Wonderland seems an unlikely description of life in a coal mine but Ashley Martin Davis' show-stealing set goes some way to making it seem plausible, in Ed Hall's premiere production of Beth Steel's play. 30 years on from the miners' strike, miner's daughter Steel tells its story without featuring the two faces that came to represent the opposing sides, Margaret Thatcher and Arthur Scargill. Instead we're thrown into the lives of the people on (and in) the ground, and as with many stories of this kind we open with people just starting out: We first meet Jimmy (Ben-Ryan Davies) and Malcom (David Moorst) on their first day in a Nottinghamshire mine, shown the ropes by Colonel (Paul Brennen) and Bobbo (Nigel Betts) and taken under their wing by Spud (Gunnar Cauthery) and Fanny (Paul Rattray.) We see the dangers they face as well as the pride they take in their work, but there's also another story being told that puts their way of life into question.
US economist Ian MacGregor (Michael Cochrane) has been put in charge of the UK's mines after streamlining the steel industry at a cost of thousands of jobs. He and Minister for Energy Peter Walker (Andrew Havill) have a plan to eliminate unprofitable mines and a long game in mind to defeat the inevitable strikes.
With an energetic first act that often breaks into song-and-banjo interludes, Wonderland presents an undoubtedly rose-tinted but heartfelt view of daily life down the mines. Hampstead Theatre has been kept in the round, with a grill floor (I received an email telling me not to wear high-heeled shoes, good job I wasn't planning to turn up in full drag) and Ashley Martin Davis' set is on three levels, catwalks above, a pit below, and a lift connecting them. It's an enjoyable immersive experience although if, like me, you're sitting in what would normally be the wings, you are presumably designated chopped liver as the cast only deign to bow to the two larger seating blocks at the curtain call.

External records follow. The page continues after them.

Lattice="3.1694 -9.5081 -6.2555 3.1694 9.5081 -6.2555 9.5081 -3.1694 6.2555" pbc="T T T"
Cd 6.291 -3.21 -9.299
Zn 9.422 0.158 -9.261
Cd 6.214 3.351 -9.225
Te 4.648 -4.964 -7.886
Te 7.919 -1.432 -7.761
Te 4.703 1.481 -7.74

The second act deals with the devastating strike itself, which saw Thatcher's government make an example of the miners by literally starving them out until they caved in. The play claims to show both sides of the argument although inevitably its sympathies lie more with the miners; Walker is, at least, shown as being more uncomfortable with what's going on than some of his colleagues.
This act benefits from the arrival of Dugald Bruce-Lockhart's flamboyant toff David Hart, who's been tasked with getting the strikers back to work, one at a time if necessary. But although it presents the conflict that arise between former friends as some miners refuse to strike - Spud is unconvinced of the legality of the strike, and ends up talked by Hart into suing the union - it does suffer from a tendency to speechify. Understandably Wonderland can be seen as a metaphorical eulogy for coal mining and British industry in general, but it didn't need to feel quite so much like a literal one.
But at least this second half means that, no longer covered in coal dust, you can see what the cast actually look like (several of them wash the dirt off in an, admittedly rather dark, at the end of Act I) and although it tends to overly mythologise its subject Wonderland does include some powerful moments.
Wonderland by Beth Steel is booking until the 26th of July at Hampstead Theatre.
Running time: 2 hours 40 minutes including interval.